The following sample illustrates replacing the node in a one-node network:
At this point, Node 0 is aware that its retirement has been committed. It therefore stops replicating and issuing heartbeats. However, it does not immediately stop responding to voting requests and also does not stop propagating its own view of the commit index. In the single node example above, the old leader Node 0 could remove itself from the network without consequences upon realizing that its retirement has been committed. For larger networks however, the leader could not do that as it would lead to situations where other nodes would not know of the commit of the reconfiguration as the leader immediately left the network upon observing this change. In that case, followers of the old configuration may trigger timeouts that are unnecessary and potentially dangerous for the liveness of the system if they each leave the network upon noticing that the new configuration is committed.

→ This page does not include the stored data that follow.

ML-r²SCAN gives a neutral Ag vacancy in Y6Sc3In7Ag2Ir3 (space group P4/mmm) (Ag-rich) a formation energy E<sub>f</sub> of 0.90 eV.
ML-r²SCAN predicts that the (110) facet of Rh<sub>2</sub>Mg<sub>3</sub>La<sub>4</sub> (space group #10) has an E<sub>surf</sub> of 0.81 J/m².
ML-r²SCAN gives Mn<sub>2</sub>CeC<sub>3</sub> (space group #88) an electrical resistivity at 300 K of 129 μΩ·cm.
ML-r2SCAN+rVV10 gives ordered Sn<sub>0.2</sub>Ge<sub>0.8</sub>S (space group #14) an incompressibility of 29.8 GPa.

Neural-network predictions for materials that may not exist (not simulated directly).

amorphous Y36Al35Fe29 oxynitride with 18% N; ML-r2SCAN (remark: a learned potential made the glass); ε_s: 14.9
Li2Cd2SbP(0001) surface (#160), from the bulk band edges; ML-HSE06; ionization potential (IP): 3.39 eV
amorphous Ca0.35Al0.29Si0.24Ge0.12O1.5; ML-r2SCAN (remark: a learned potential made the glass); ε_s: 8.7
Ba4SrHf5O15 (#166); ML-HSE06; estimated VBM–CBM gap: 5.28 eV
amorphous Sn0.56B0.44 (ρ = 2.416 g/cm³); ML-r2SCAN+rVV10 (remark: a learned potential made the glass); E-modulus: 92 GPa
Ga4AsP3 (P-43m), (111) surface, from the bulk band edges; ML-r2SCAN+rVV10; ionization potential (IP): 5.22 eV
ThCo (#194), Vac_Co^0, Co-rich; ML-r2SCAN; energy of formation: 1.07 eV
amorphous Sc0.38Nb0.33Ti0.24Al0.05O1.95; ML-r2SCAN+rVV10 (remark: a learned potential made the glass); mass density (ρ): 4.21 g/cm3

Estimates, from a fitted model

# ML-estimated photoemission threshold [eV]; ML-estimated formation enthalpy [eV/atom]; ML-estimated microhardness [gigapascals]; ML-estimated average atomic volume [Å³]
BaFeSeF | 4.40 -2.24 2.7 20.9
OH6NPbCl3 | 7.18 -0.83 0.72 14.00
K0.25Ag0.75Cl | 6.99 -1.03 0.19 24.4
Rb2CrBr2I3 | 6.03 -1.27 0.8 37.5
ordered Rb2InI4.5Cl0.5 | 6.32 -1.21 0.59 43.0
Zn0.76Sn1.24Sb2 | 4.76 -0.09 2.5 30.5
RbGdTe3.2S0.8 | 4.11 -1.20 1.6 33.2
CsPrO2 | 2.76 -2.83 4.0 20.4
Li1.35Cu0.65SnS3 | 5.77 -0.84 2.3 21.0
ZrS1.8O0.2 | 7.03 -1.93 3.8 21.4
K2RbGa2SbP2 | 2.84 -0.51 2.2 29.8
SiS1.7O0.3 | 7.25 -1.14 3.3 22.8
SnH5C0.25S0.75I3N2 | 5.66 -0.38 0.9 20.9
SrTi0.94Nb0.06O3 | 6.90 -3.45 9 11.90
Ca0.9Sr0.1I2 | 7.36 -1.85 0.63 41.2
HNiCl | 6.98 -0.55 2.0 13.75
Fm-3m AsK2Rb | 2.09 -0.47 0.63 34.5
Ca3MgPtO6 | 5.44 -2.60 8 12.09
ordered Sr0.5Ca0.5InSiN3 | 4.90 -0.98 10 13.55
Si0.94Pb0.06 | 5.00 0.03 7.9 20.9
Sn3Ge2Bi14Se26 | 5.74 -0.35 1.0 27.6
I2O | 6.24 -0.15 1.4 28.6
MnI | 5.61 -0.51 1.1 29.2
Hg2P2Sr | 4.78 -0.52 2.1 23.8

Crystal, Space group, Case, Theory, Remark, Result
Cu2NiPd, P4/mmm, -, ML-DFT (r2SCAN), -, mass density 10 g/cc
"Hg0.3125Zn0.6875Se0.375Te0.625/Hg0.125Zn0.375Mg0.5S0.125Te0.875 heterojunction, pseudomorphic on GaSb(110)", -, -, ML-HSE06 + SOC, -, predicted band gap Eg of the first layer 1.0 eV
ordered Hf1.5Ti2.5SnF20, Pc, -, ML-r2SCAN+rVV10, -, total magnetic moment per atom 0.00 Bohr magnetons per atom
GaMnPt2, Fm-3m, (111) face, ML-DFT (r2SCAN), -, half the trace of the surface stress tensor (tensile positive) 2.1 N/m
Ga6IrFeBa2, R-3m, -, ML-DFT (r2SCAN), -, width of the photon-energy range with hyperbolic dispersion 0.00 eV
double perovskite PtNiLa2O6, -, -, ML-hybrid DFT (HSE06), -, index of refraction (n) 2.3
La2Al4AgSn3, P-4m2, -, ML-DFT (r2SCAN), -, cohesive energy Ec including the spin-orbit interaction 3.8 eV per atom
Li4EuN2, I41/amd, -, ML-DFT (r2SCAN), -, spin polarization of the current 93 %
Ba4PtIr3La8, R-3m, -, ML-r2SCAN+rVV10, -, maximum plasma frequency 2.3 eV
BaDyMn3GePt, F-43m, -, ML-DFT (r2SCAN), -, lowest-energy plasmon 12 eV
AlY2Ge, Amm2, -, ML-DFT (r2SCAN), -, density of states at the Fermi level 0.50 per eV per atom
Ag2SrSiTe3S, P1, -, ML-r2SCAN+rVV10 and r2SCAN, -, longitudinal d_max 32 pC/N
CaMgRh2Al4, Amm2, -, ML-DFT (r2SCAN), -, Fermi-level density of states 0.39 per eV per atom
Mg2AuPt, P4/mmm, -, ML-DFT (r2SCAN), -, imaginary part of the dielectric constant due to interband transitions at 1.25 eV 22
Pt2SrP, Pnma, -, ML-DFT (r2SCAN), -, volume-specific absorption cross-section σ_abs/V of a small sphere in H₂O (700–1350 nm) 6.3 μm²/μm³
In3Fr2, I4/mmm, -, ML-DFT (r2SCAN), -, C12 11 GPa
ReRbO4, I4_1/amd, -, ML-DD-r2SCANH with spin-orbit coupling, -, difference between the lowest direct and fundamental band gaps (E_dir − Eg) in DD-r2SCANH 0.02 eV
Sc4AsSe3, Cmmm, -, ML-DFT (r2SCAN), -, Debye temperature θD 390 K
"I41md NbP(001) on R-3m TlBiS2(10-14), fit 2", -, -, ML-r2SCAN+rVV10, -, interfacial dipole 0.1 eV
Al6Ge, Cmcm, -, ML-DFT (r2SCAN), -, reflectivity (650 nm) 88 %
amorphous Si87B13 oxynitride with 43% N, -, -, ML-r2SCAN+rVV10, a learned potential made the glass, ⟨CN_cation⟩ 3.8
ordered MgSn0.5Ge0.5SbP, Pc, -, ML-r2SCAN+rVV10 shifted to the HSE06 gap, -, "ideal solar cell efficiency η (thickness L = 0.5 μm, direct absorption) 26 %"
Al2MnCuBa2F14, C2/c, -, ML-r2SCAN+U, -, "m*_DOS,h 15 m_0"
amorphous Sn15.6Zr12.9Si3.7Zn1.7O66.1, -, -, ML-r2SCAN+rVV10, a learned potential made the glass, ⟨CN_cation⟩ 5.8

Instead, upon retiring from a network, retired leaders still respond to requests from followers in a way that helps to propagate the current commit index to all other nodes and will also vote in the next election to help one of the nodes in the new configuration become elected. The leader in the old configuration will not however accept any new entries into the log or send any more heartbeats. It effectively stepped down as leader and will not replicate new messages but will stay available for queries of the latest state that it was responsible for.
The old leader can leave the network or be taken offline from the network once the new configuration makes progress in its commit (i.e., once the newly elected leader sees its commit index increase beyond the index that included the reconfiguration itself). As a convenience to the operator, the
GET /node/network/removable_nodes exposes a list of nodes whose retirement is complete and who are no longer useful to consensus.
For crash fault tolerance, this means the following: Before the reconfiguration the network could suffer f_C0 failures. After the reconfiguration, the network can suffer f_C1 failures. During the reconfiguration, the network can only suffer a maximum of f_C0 failures in the old and f_C1 failures in the new configuration as a failure in either configuration is unacceptable. This transitive period where the system relies on both configurations ends once the new configuration’s leader’s commit index surpasses the commit that included the reconfiguration as described above.
In our example above, the election timeout on Node 1 simply expires and causes Node 1 to call for an election, which it wins immediately.
Retirement of a node runs through four phases, as indicated by the following diagram. It starts with a reconfiguration transaction (RTX) and it involves two additional elements of state:
Retirement index (RI): Index at which node is set to
Retirement Committable Index (RCI): Index at which the retirement transaction first becomes committable, ie. the first signature following the transaction.
A node permanently transitions to the
Completed phase once it has observed commit reaching its Retirement Committable Index.
Until the very last phase (
Completed) is reached, a retiring leader will continue to act as leader, although it will not execute new transactions once it observes RCI.
Note that because the rollback triggered when a node becomes aware of a new term never preserves unsigned transactions, and because RCI is always the first signature after RI, RI and RCI are always both rolled back if RCI itself is rolled back.